Swatos makes it clear that to understand Anglicanism one must know that it “… was forged out of socio-cultural environment… ” (Swatos, 1981, p. 218). There were three primary factors that attributed to the rise of Anglicanism. First, Henry VIII, who was king from 1509 to 1547, had sought an annulment from the Pope of his marriage to a wife that had not given him an heir. When the Pope refused the ensuing drama lead to the establishment of the Church of England that rejected the Roman Pontiff’s authorities and placed all church authority in the king. Second, because of this split with Rome, the people started to hear and believe the ideas taught by the reformers. The third was the rise of the Puritans who called for reform in the Church of England. In the wake of all of these pressures Anglicanism experienced considerable reform however this reform was not enough for the Puritans who would spread to America where freedom of religion was just on the other side of the next mountain.

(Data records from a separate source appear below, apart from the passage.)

A fitted model's guesses for possibly hypothetical materials.

[ML-r2SCAN+rVV10 with HSE06 band edges] Bi2TeO6(110)/Li2O(111) heterostructure: valence offset (film less substrate) = -0.5 eV
[ML-r2SCAN+rVV10 with HSE06 band edges] R-3c NaNO3(10-14) on P63/m Ba4Ta2O9(0001): valence offset (film less substrate) = -2.6 eV
[ML-r2SCAN+rVV10 with HSE06 band edges] MgPSe3(0001)/SiC(111)B [F-43m] heterostructure: valence offset (film less substrate) = -0.8 eV
[ML-r2SCAN+rVV10 with HSE06 band edges] MgF2(101)/BeS(110) heterostructure: valence offset (film less substrate) = -4.7 eV
[ML-r2SCAN+rVV10 with HSE06 band edges] CaSe(100)/Y3TaO7(010) heterostructure, coincidence cell 2: valence offset (film less substrate) = 1.7 eV
[ML-r2SCAN+rVV10 with HSE06 band edges] Sb2Te3(0001)/SiSe2(010) heterostructure: valence offset (film less substrate) = 1.6 eV
[ML-r2SCAN+rVV10 with HSE06 band edges] CaSe(100)/CaAgAs(10-10) heterostructure: valence offset (film less substrate) = -2.2 eV
[ML-r2SCAN+rVV10 with HSE06 band edges] SrTiN2(001)/SrS2(001) heterostructure, coincidence cell 2: valence offset (film less substrate) = 1.3 eV
[ML-r2SCAN+rVV10 with HSE06 band edges] CsPbCl3(100)/rhombohedral Al2O3(0001) heterostructure: valence offset (film less substrate) = 2.9 eV
[ML-r2SCAN+rVV10 with HSE06 band edges] InGaAs2(100) [zincblende (110)]/Rb2SnCl6(110) heterostructure: valence offset (film less substrate) = 3.4 eV
[ML-r2SCAN+rVV10 with HSE06 band edges] InGaAs2(100) [zincblende (110)]/BaAgSb(0001) heterostructure, coincidence cell 2: valence offset (film less substrate) = -1.0 eV
[ML-r2SCAN+rVV10 with HSE06 band edges] K2HgO2(001)/ZrSiO4(100) heterostructure: valence offset (film less substrate) = 3.7 eV
[ML-r2SCAN+rVV10 with HSE06 band edges] I41/a BaWO4(101) on C2/c SnNb2O6(100): valence offset (film less substrate) = -2.2 eV
[ML-r2SCAN+rVV10 with HSE06 band edges] P42/nmc ZrO2(101) on I-42d CuInSe2(103): valence offset (film less substrate) = -3.3 eV
[ML-r2SCAN+rVV10 with HSE06 band edges] BiI3(0001)/cubic CdSe(111)A heterostructure: valence offset (film less substrate) = -1.4 eV
[ML-r2SCAN+rVV10 with HSE06 band edges] Fddd Ag2SO4(001) on P63/mmc BaAgSb(0001), fit 2: valence offset (film less substrate) = -2.8 eV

| compound | symmetry | case | theory | result |
|---|---|---|---|---|
| Zn<sub>5</sub>Sb<sub>2</sub>CO<sub>8</sub> | Amm2 | - | ML-r2SCAN+U | formation enthalpy -1.4 eV atom⁻¹ |
| BaTiO<sub>3</sub>(010) (Amm2)/IrP<sub>3</sub>(110) (Im-3), lattice match 2 | - | - | ML-r2SCAN+rVV10 with HSE06 band edges | VBO (BaTiO<sub>3</sub> relative to IrP<sub>3</sub>) -3.6 eV |
| Fe(BF4)2 | C2/m | B migration by the vacancy mechanism, charge: 2, path: the easiest | ML-r2SCAN+U on a learned potential's paths | E<sub>m</sub> 1.6 eV |
| Mg<sub>2</sub>Ti<sub>2</sub>Ru | I4/mmm | - | ML-r2SCAN | formation enthalpy -0.3 eV atom⁻¹ |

Properties predicted by machine learning for materials that may not exist (not calculations).

Calculations on ThNCl (space group P4/nmm) with ML-HSE06 hybrid DFT yield a high-frequency relative permittivity of 5.28.
With ML-r2SCAN meta-GGA, we obtain for La2 Mg1 O10 Ti3 (space group I-4m2) a high-frequency relative permittivity of 4.96.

Catholic Reformation (Counter-Reformation) 1545 – 1563

The Roman Catholic response to the reformers was violent as protestants were killed and their books burned (Shelley, 2013, p. 288). However it was not long before the Roman Catholic church realized that the measures were not stemming the momentum of the Reformation. So at Trent a council was undertaken that vigorously and violently rejected everything the reformation stood for (Shelley, 2013, p. 288). The two primary things that came out of Trent were the Catholic canon that include several books the Protestants rejected, this canon is used by the Roman Catholic Church today, and the firm understanding that the newly formed Jesuits order under Ignatius Loyola would be the watch men of Catholic interests world-wide.

Conclusion

Today the Lutherans, Reformed, Anabaptists, English and Puritans have learned to live in relative peace by adopting the concept of denominationalism. Harper points out that there are as many as 26,000 different denominations of Christianity in the world today and most of them can trace their origins back of one of these five groups: Lutherans, Reformed, Anabaptists, English, and Puritans. Each of these groups have found the ability to have a unique expression of their faith while still confessing, for the most part, unity in the blood of Christ.